▶ _Exercise requirements_
Only the opening lines of the listing, through the one with "surface, 5.2 Å", are to be retyped, each exactly as it stands.

Start of Working data

compound	space group	system	theory	remark	result	measured
BaSrCdPBi (100) surface	Cmc21, No. 36	film thickness 9.2 Å	HISS	-	ionization energy 3.72 eV	-
AcYTl2Se4	P2/m, No. 10	point defect Hg_Tl (site 1 of 2), site fraction 1/8	rVV10	doubtful: the moment doesn't fit the electron count, so bands are partly filled on this k-mesh	total magnetic moment per cell 0.663 Bohr magnetons; largest atomic spin magnetic moment 0.173 Bohr magnetons	-
tungsten monoboride (WB)	C2/c, No. 15	-	SOGGA11	-	average DOS within approximately ±0.4 eV of the Fermi level 0.373 states/eV per atom	-
Ca3AgIn2	P4/mmm	(110) surface, 5.2 Å film	r²SCAN+SOC	doubtful	E_vac − EF 2.95 eV	-
SrTe3	P-421m	-	r²SCAN+rVV10	-	optical absorption threshold at 10 per micron 1.589 eV; reflectivity R(λ = 589 nm) 49.09 %; real part of the complex refractive index at 589 nm 4.533; 589 nm extinction coefficient 2.236; real part of the complex refractive index at 193 nm 1.434; 193 nm extinction coefficient 1.760	-
W3MoCrN5	P3m1	Sn substituting for Mo, 1 in 4	GGA-PBEsol	-	unit-cell edge length a 2.830 Å; lattice constant c 14.14 Å; avg. dopant–NN distance (6 neighbors) 2.326 Å; volume change per atom 1.735 %	-
Cs3RhF6	R-3, No. 148	point defect K_Cs (site 1 of 2), site fraction 1/9	SOGGA11	doubtful	substitution energy -0.20 eV	-
Sc2HfIn3	P4/mmm, No. 123	-	GGA-PBEsol	without LO-TO splitting	maximum zone-center phonon frequency (no LO-TO splitting) 206 1/cm	-
Tl3SeF	P21/m	(010) surface, 8.5 Å film	BEEF-vdW	-	electron affinity χ 2.82 eV	-
La3Si2C2 (100) surface	I4/mmm, No. 139	film thickness 3.8 Å	r²SCAN	-	mean nearest-neighbour (NN) spacing 2.135 Å; separation of the film's two opposite outermost atomic planes 2.945 Å; minimum atomic pair distance r_min 1.777 Å	-
In2Ga4Te3S3	Cm, No. 8	-	SCAN+rVV10	-	ΔHf -0.49 eV per atom	-
Ga2Se2Te	Cc, No. 9	point defect V_Te^{×}, 40-atom supercell	DD-RSH-CAM	-	theoretical largest eigenvalue gap in the neighborhood of the Fermi level 1.921 eV; theoretical ε(lowest unoccupied) − ε(highest occupied) 1.921 eV	-
MgCdZn4P4	C2/m, No. 12	-	r²SCAN	-	mean bond length at the Mg site for 6-fold coordination 2.793 Å; mean bond length at the Cd site for 6-fold coordination 2.814 Å	-
Hf2Mo3Si	P63/mmc, No. 194	point defect Si_Hf^{×}, 36-atom supercell	OFR2	-	average DOS within approximately ±0.4 eV of the Fermi level 0.686 states/eV per atom	-
GeSi2	I41/amd	(100) surface, 7.8 Å film, hydrogen-capped	LDA	-	electron affinity χ 3.28 eV	-
NbPt4Pd2	C2/m	-	HSE12	-	average DOS within approximately ±0.2 eV of the Fermi level 0.506 states/eV per atom	-
Ta3Ni2	I4/mmm	-	GGA-PBEsol	-	ΔHf -0.18 eV per atom	-
Sc4PtAu3	Pmmm	neutral Sc vacancy (next to 4 Au and 4 Pt), 32-atom cell, from the pure elements	HSE	doubtful: it includes the strain energy of another functional's geometry	ΔEf 1.67 eV	-
CdZn4Se2Te3 (11-20) surface	R3m, No. 160	film thickness 4.2 Å	PET-OMat-S (machine-learned potential)	-	surface energy 0.14 J m⁻²	-
barium disilicide (BaSi2)	P4332, No. 212	point defect Se_Si, site fraction 1/32	B3PW91	doubtful	theoretical largest eigenvalue gap in the neighborhood of the Fermi level 0.811 eV; theoretical ε(lowest unoccupied) − ε(highest occupied) 0.811 eV	undoped BaSi2 (Pnma): band gap = 1.3 eV
MoNiB2	P21/m	-	LDA	-	average DOS within approximately ±0.2 eV of the Fermi level 0.259 states/eV per atom	-
U2AsN2	P-3m1, No. 164	-	HSE	-	largest atomic spin magnetic moment 1.276 Bohr magnetons	ordered moment = 1.6 μB (for U, 4 K, neutron diffraction)
ZrW6B7	C2/c, No. 15	distant dopant pair	GGA-PBEsol	doubtful	pairwise interaction energy ΔE_int (positive = repulsive) 0.034 eV	-
Ta4SnC2As (11-20) surface	P-6m2, No. 187	film thickness 8.1 Å	r²SCAN+SOC	-	E_vac − EF 4.24 eV	-
lanthanum vanadate (LaVO4)	P21/c, No. 14	-	r²SCAN	-	theoretical largest eigenvalue gap in the neighborhood of the Fermi level 3.923 eV; theoretical ε(lowest unoccupied) − ε(highest occupied) 3.923 eV	optical gap = 3.4 eV (roughly, from a Tauc plot that assumes an indirect gap, at room temperature, by diffuse reflectance, on a polycrystal)
Sn2STe	Pmc21	(010) surface, 4.6 Å film	HSE	-	electron affinity χ 3.75 eV	-
TaMo3Ge4Si4	Pm, No. 6	-	optB88-vdW	doubtful: it includes the strain energy of another functional's geometry	ΔHf -0.20 eV per atom	-
HfTi2SiO8	P2, No. 3	-	RS-DDH	-	theoretical largest eigenvalue gap in the neighborhood of the Fermi level 4.418 eV; theoretical ε(lowest unoccupied) − ε(highest occupied) 4.418 eV	-
cadmium silicon phosphide (CdSiP2)	I-42d, No. 122	point defect Ga_Cd, 10% Ga doping	r²SCAN+D4+SOC	-	theoretical largest eigenvalue gap in the neighborhood of the Fermi level 1.481 eV; theoretical ε(lowest unoccupied) − ε(highest occupied) 0.000 eV	undoped CdSiP2 (chalcopyrite, I-42d): band gap = 2.2 eV (298 K)
CdGa2HfO6	P-3m1, No. 164	-	r²SCAN	-	average electron effective mass 0.31 m_e	-
YSO (110) surface	Cmce, No. 64	film thickness 7.7 Å	GGA-PBEsol	-	surface energy 1.18 J m⁻²	-
Rb5Cl4I (100) surface	C2/m, No. 12	film thickness 13.6 Å	vdW-DF2	-	theoretical Eg 2.74 eV	-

End of Working data

▶ _Expected answer_
compound	space group	system	theory	remark	result	measured
BaSrCdPBi (100) surface	Cmc21, No. 36	film thickness 9.2 Å	HISS	-	ionization energy 3.72 eV	-
AcYTl2Se4	P2/m, No. 10	point defect Hg_Tl (site 1 of 2), site fraction 1/8	rVV10	doubtful: the moment doesn't fit the electron count, so bands are partly filled on this k-mesh	total magnetic moment per cell 0.663 Bohr magnetons; largest atomic spin magnetic moment 0.173 Bohr magnetons	-
tungsten monoboride (WB)	C2/c, No. 15	-	SOGGA11	-	average DOS within approximately ±0.4 eV of the Fermi level 0.373 states/eV per atom	-
Ca3AgIn2	P4/mmm	(110) surface, 5.2 Å film	r²SCAN+SOC	doubtful	E_vac − EF 2.95 eV	-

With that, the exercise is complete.